- [Exercise brief] For each statement, answer yes or no according to whether it agrees with the message about decaying task PELT values during wakeup migration, and quote the words of the message that decide it. (a) The time between the migration and the last clock update is counted in util_avg. (b) Stable util_avg signals are needed for energy estimation on asymmetric CPU capacity systems. (c) A task sees its PELT values synchronized with rq last_update_time only after it has been migrated to a new CPU.

- [Excerpted passage]
Subject: Re: [PATCH v6 2/7] sched/fair: Decay task PELT values during wakeup migration

On Tue, Apr 26, 2022 at 10:35:01AM +0100, Vincent Donnefort wrote:

> Before being migrated to a new CPU, a task sees its PELT values
> synchronized with rq last_update_time. Once done, that same task will also
> have its sched_avg last_update_time reset. This means the time between
> the migration and the last clock update (B) will not be accounted for in
> util_avg and a discontinuity will appear. This issue is amplified by the
> PELT clock scaling. If the clock hasn't been updated while the CPU is
> idle, clock_pelt will not be aligned with clock_task and that time (A)
> will be also lost.
>
> ---------|----- A -----|-----------|------- B -----|>
> clock_pelt clock_task clock now
>
> This is especially problematic for asymmetric CPU capacity systems which
> need stable util_avg signals for task placement and energy estimation.

- [Material shown]
Formula & Case & Functional & Remark & Result \\
\hline
amorphous SiO$_{2}$ with an areal fluorine density of 4.1 atoms/nm² & etch step (*O)2SiF2 + CF2(g) → (*O)SiF2-CF2-*O (CF2 inserting into the Si-O back bond), site with one Si initially coordinated to two F (1.56, 1.58 Å) and two O (1.60, 1.61 Å), cleavage of its 1.61 Å bond, 1.45 nm² surface cell & rev-vdW-DF2//r2SCAN+rVV10 & r2SCAN+rVV10 missed its lab check on barriers; one patch of a glass that a learned potential made; one site of one small amorphous model; the surface is metastable, as it has a lower form & intrinsic activation barrier (referenced to the adsorbed reactants) 0.48 eV; E$_{TS}$ (relative to separated reactants) 0.25 eV; E$_{a}$,rev 0.96 eV; overall energy barrier (largest rise from any state to a later one) 0.48 eV \\
otherwise hydrogen-terminated Si(110) surface & reaction GeCl2(g) → GeCl2* (addition to dangling bonds; the Ge atom bridges the two sites) at two bonded surface atoms (bare Si and bare Si), cell cross-section 1.25 nm² parallel to the surface & r2SCAN+rVV10 & this method missed its lab check on barriers; a barrierless path may exist; a lower path may exist & transition-state energy relative to the adsorbed state 0.12 eV; TS energy vs. separated reactants -0.87 eV; E$_{a}$,rev 0.67 eV \\
otherwise clean Si(001)-(2×1) with a Ge top layer & reaction BH2* → BH* + H* (decomposition of an adsorbed fragment; the group's H moves to a surface Ge atom that is three or more bonds from its site, and its B atom bonds to a surface Ge atom that is bonded to its site) at the two atoms of one dimer (Ge-BH2 and Ge-H), cell cross-section 2.36 nm² parallel to the surface & HSE06-D3(BJ)//r2SCAN+rVV10 & r2SCAN+rVV10 missed its lab check on barriers; the surface rearranged as it relaxed & forward reaction barrier, E$_{a}$,fwd 1.76 eV; E$_{a}$,rev 1.19 eV \\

Hf3Co8Cu(0001) slab (R3m, No. 160) by DFT (r2SCAN) -> surface energy 2.30 J/m2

Calculations on a two-dimensional crystal of Sb2SSeTe [R3m] (layer count 3) with PBE+D3 (remark: doubtful) yield a valence band maximum below the vacuum level of 4.74 eV.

- [Response]
(a) No: "will not be accounted for"
(b) Yes: "need stable util_avg signals for task placement and energy estimation"
(c) No: "Before being migrated to a new CPU, a task sees its PELT values"